▶ PROBLEM TO SOLVE: List the names of all the people who are directly addressed by name in the blog excerpt on over-optimistic writers.

▶ TEXT BLOCK:
>>>>

6. Give into it. Believe everything it says. Then write rejection letters to publishers rejecting their rejections.
7. Pack it up in a box labelled ‘Satan’, push it to the back of your mind, and get lost in writing your next book.

Okay, so is this sounding as mad as I think it does? Or does anyone else out there have OTT Optimists that need settling down too?

*Not an actual quote from an actual rejection in case you were wondering.

10 thoughts on “Calm the $%* Down – Tips for the Over-Optimistic Writer”

  1. I have these voices, but I think I come at it from the other direction. I always think something stinks, but then the little voice tells me it’s great so I WILL send it anywhere and then I can write some more. It’s like the lollipop after the shot: better give me something good or I ain’t doing it again!

  2. Amalie – Lol, good point! I should give my little optimist a few more chances. But honestly, as good as Tolstoy?? Me? No. 🙂

    Rach – Hehe. Is that why you keep saying you’ll never sell again?? Tell the optimist that she’s totally right, NYT bestseller lists here you come!

  3. I have those exact same thoughts, too. Have tried to re-train my brain, but it doesn’t work. So I just go with it – even the most exciting, extreme scenarios pop into my head – and give myself a stern ‘keep working’ lecture once my brain can focus again.

    PS: my captcha below reads ‘aresolds’…The Evil Optimism is already building scenarios.

  4. I have those voices. I used to try to block out the positive one, because listening would make me excited, and then make the rejection all the more crushing because I’d allowed myself to think the eds might like it. But with a dozen rejections up my sleeve, I decided that if I’m going to get rejected anyway, the waiting time is a very precious. The time of possibilities, of allowing myself to be excited, because I don’t even allow myself to get excited at a What If, then why on earth am I still writing? So I listen to the positive every time I sub, allow myself to dream, then acknowledge the negative voice with a Damn You Were Right once I get the rejection . I’m hoping one of these days I can stick my tongue out at the negative, and go Nah-nah-nah-nah-nah, you were WRONG!

    And I hope you will too, Jackie. In fact, I know you will.

  5. Kristina – that is the BEST captcha ever! And maybe I should just give into it eh? Prepare myself for that 3am wakeup call and the million dollar instant contract. 🙂

    Madeline – that sounds incredibly sensible. You see, I do let myself listen to that voice and yes, when the R comes it is horrible, horrible, horrible. And I think ‘stupid, stupid woman!’. 🙂 But you know, you’re right, perhaps the excitement of hope is worth it.
    And thanks. I know you will too!

<<<<

▶ EXTRACTED MATERIAL:
>>>>

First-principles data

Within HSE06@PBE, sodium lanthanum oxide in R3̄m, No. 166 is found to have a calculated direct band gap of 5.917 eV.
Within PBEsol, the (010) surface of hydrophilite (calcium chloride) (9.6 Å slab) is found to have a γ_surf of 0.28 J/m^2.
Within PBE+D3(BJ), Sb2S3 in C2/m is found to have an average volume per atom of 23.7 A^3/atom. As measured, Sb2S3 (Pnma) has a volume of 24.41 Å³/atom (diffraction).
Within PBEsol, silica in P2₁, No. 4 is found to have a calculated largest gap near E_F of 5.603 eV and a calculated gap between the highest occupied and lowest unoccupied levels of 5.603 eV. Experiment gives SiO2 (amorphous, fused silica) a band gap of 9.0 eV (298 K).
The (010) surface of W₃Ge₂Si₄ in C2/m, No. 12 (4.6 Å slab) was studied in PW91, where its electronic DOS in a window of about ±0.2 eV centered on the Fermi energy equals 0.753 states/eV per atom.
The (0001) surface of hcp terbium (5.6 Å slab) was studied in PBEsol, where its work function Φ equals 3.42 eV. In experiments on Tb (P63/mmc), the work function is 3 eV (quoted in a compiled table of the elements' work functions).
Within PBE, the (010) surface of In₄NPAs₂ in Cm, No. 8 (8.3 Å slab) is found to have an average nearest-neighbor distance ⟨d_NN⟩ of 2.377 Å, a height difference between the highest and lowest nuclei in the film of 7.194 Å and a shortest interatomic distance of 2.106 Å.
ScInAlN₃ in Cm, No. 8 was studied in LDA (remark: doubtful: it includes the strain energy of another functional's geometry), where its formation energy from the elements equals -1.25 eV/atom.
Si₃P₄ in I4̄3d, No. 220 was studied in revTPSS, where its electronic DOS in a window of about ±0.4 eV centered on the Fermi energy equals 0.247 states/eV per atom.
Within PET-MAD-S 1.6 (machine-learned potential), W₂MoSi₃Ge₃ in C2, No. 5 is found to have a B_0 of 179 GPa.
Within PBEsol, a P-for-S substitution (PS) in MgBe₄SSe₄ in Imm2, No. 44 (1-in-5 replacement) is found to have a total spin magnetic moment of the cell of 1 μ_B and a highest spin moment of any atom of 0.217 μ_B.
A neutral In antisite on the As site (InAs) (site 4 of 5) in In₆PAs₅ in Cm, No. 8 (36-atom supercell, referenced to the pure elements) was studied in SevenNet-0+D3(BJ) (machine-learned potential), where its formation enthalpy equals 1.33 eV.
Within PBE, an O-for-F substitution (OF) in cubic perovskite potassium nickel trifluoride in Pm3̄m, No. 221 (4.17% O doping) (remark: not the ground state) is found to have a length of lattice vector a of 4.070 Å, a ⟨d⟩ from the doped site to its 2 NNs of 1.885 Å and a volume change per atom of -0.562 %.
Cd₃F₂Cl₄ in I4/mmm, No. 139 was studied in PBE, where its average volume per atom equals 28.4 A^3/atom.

<<<<

▶ REPLY TO THE TASK: Amalie, Rach, Jackie, Kristina, Madeline